What this task involves |
Using the passage about the book Benighted below, answer these questions with matching numbers.
1. What place does the opening driving scene take the three heroes to?
2. What sentence is Priestley said to keep finding new ways of saying in the first chunk of the book?
3. On what two things does the writer argue most of the book is spent?

Excerpt provided |
::::::

The primary issue which readers may run into concerning Benighted thankfully manifests itself right at the start. Simply put, the book is dull, with the opening driving scene which takes our three heroes to Femm Manor reaching Manos levels of absurd length.** Trust me, it makes you wonder about the literary audience of the late '20s when the first chunk of the book is just Priestley finding new ways of saying "It's raining." And this sets the pattern for the rest of the book in another way: too much of the material printed is wasted on re-summarizing what a ghastly storm this is. I would argue that most of the book is spent describing the weather or having characters talk about the weather. And when they talk--dear God.

::::::

Material supplied |

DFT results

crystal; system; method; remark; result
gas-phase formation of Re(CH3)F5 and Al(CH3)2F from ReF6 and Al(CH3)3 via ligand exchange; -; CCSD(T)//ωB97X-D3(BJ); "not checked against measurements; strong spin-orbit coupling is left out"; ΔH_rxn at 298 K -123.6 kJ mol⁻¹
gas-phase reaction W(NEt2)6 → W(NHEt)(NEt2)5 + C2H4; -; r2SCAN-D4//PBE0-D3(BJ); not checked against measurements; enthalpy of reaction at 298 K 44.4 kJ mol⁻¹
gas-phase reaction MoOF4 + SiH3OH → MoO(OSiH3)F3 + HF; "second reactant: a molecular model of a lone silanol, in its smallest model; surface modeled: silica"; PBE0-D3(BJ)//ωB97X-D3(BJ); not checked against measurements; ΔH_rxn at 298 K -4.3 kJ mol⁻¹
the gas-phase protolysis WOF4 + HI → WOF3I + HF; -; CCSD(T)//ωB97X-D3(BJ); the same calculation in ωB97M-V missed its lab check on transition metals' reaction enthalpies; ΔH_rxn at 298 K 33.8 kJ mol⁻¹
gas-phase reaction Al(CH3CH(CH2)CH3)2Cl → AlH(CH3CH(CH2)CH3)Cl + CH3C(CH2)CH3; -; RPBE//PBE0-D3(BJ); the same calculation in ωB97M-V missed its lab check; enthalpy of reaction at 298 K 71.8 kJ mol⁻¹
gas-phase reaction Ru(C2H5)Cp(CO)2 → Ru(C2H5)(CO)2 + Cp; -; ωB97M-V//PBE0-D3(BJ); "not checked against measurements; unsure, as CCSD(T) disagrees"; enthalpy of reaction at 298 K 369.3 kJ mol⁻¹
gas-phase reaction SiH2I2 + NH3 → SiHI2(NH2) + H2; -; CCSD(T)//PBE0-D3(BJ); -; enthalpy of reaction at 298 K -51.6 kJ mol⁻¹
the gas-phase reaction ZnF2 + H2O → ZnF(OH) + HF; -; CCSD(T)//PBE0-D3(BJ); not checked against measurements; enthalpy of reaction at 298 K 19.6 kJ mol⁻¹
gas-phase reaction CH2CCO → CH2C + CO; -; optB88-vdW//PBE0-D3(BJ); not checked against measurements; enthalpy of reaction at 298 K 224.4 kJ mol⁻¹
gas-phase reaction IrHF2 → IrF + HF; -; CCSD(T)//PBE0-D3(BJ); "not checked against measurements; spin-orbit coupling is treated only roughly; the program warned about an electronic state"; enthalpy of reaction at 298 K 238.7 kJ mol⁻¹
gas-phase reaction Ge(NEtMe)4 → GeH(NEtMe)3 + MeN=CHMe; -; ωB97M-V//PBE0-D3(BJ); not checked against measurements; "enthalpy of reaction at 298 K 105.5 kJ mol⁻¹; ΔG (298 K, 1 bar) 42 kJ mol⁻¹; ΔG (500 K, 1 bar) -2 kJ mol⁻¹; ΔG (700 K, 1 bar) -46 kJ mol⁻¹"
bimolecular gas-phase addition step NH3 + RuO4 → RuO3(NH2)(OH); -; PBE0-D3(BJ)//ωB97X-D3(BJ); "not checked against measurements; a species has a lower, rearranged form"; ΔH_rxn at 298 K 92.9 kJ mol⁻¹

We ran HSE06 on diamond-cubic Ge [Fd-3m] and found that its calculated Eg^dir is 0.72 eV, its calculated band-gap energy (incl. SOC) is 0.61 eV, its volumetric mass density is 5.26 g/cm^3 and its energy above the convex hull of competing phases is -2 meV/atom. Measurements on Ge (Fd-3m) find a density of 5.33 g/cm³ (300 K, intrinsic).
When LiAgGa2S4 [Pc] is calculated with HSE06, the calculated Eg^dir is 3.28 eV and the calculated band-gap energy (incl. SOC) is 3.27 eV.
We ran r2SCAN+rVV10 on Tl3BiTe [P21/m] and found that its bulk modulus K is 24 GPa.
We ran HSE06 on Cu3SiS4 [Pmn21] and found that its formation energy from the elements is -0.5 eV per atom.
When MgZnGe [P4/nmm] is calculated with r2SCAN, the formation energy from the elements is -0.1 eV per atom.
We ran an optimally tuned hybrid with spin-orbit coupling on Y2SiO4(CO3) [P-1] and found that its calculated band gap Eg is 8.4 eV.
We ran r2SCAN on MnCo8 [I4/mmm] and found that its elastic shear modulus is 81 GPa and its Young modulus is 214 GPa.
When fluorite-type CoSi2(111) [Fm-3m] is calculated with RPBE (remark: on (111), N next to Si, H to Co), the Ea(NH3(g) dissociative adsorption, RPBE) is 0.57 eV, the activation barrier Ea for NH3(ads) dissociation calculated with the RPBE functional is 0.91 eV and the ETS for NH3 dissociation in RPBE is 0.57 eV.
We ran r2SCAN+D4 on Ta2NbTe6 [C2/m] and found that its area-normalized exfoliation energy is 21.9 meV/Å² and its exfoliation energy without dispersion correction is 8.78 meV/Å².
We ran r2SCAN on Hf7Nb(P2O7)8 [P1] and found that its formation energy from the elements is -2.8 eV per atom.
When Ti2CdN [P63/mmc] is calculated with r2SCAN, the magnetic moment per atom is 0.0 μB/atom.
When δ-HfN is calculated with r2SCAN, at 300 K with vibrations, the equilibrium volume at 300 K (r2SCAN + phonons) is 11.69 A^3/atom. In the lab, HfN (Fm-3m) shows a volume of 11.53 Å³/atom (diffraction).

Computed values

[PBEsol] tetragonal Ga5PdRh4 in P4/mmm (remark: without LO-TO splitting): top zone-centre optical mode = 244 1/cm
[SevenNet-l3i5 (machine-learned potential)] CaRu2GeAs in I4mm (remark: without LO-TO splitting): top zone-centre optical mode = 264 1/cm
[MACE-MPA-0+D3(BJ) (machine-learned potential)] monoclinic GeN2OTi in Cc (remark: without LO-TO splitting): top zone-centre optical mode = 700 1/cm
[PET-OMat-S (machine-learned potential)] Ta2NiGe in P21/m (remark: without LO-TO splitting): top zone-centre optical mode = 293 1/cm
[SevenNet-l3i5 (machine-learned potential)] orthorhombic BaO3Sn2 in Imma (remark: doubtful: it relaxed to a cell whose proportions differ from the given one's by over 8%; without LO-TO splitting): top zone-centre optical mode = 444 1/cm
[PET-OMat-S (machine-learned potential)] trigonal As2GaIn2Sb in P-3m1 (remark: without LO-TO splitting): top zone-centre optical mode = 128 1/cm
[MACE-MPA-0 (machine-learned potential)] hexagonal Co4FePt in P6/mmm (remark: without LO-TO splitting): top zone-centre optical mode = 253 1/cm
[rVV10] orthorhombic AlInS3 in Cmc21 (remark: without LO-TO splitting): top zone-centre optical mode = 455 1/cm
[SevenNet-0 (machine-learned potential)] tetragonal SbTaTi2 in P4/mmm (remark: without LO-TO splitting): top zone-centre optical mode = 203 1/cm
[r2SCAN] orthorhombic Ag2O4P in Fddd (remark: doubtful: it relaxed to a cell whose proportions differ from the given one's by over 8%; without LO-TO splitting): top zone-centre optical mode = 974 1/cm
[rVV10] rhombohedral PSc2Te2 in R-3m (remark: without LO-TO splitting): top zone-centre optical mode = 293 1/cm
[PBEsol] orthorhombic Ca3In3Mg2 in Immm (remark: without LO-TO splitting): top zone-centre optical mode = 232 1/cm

::::::

Answer for the task |
1. Femm Manor.
2. "It's raining."
3. Describing the weather or having characters talk about the weather.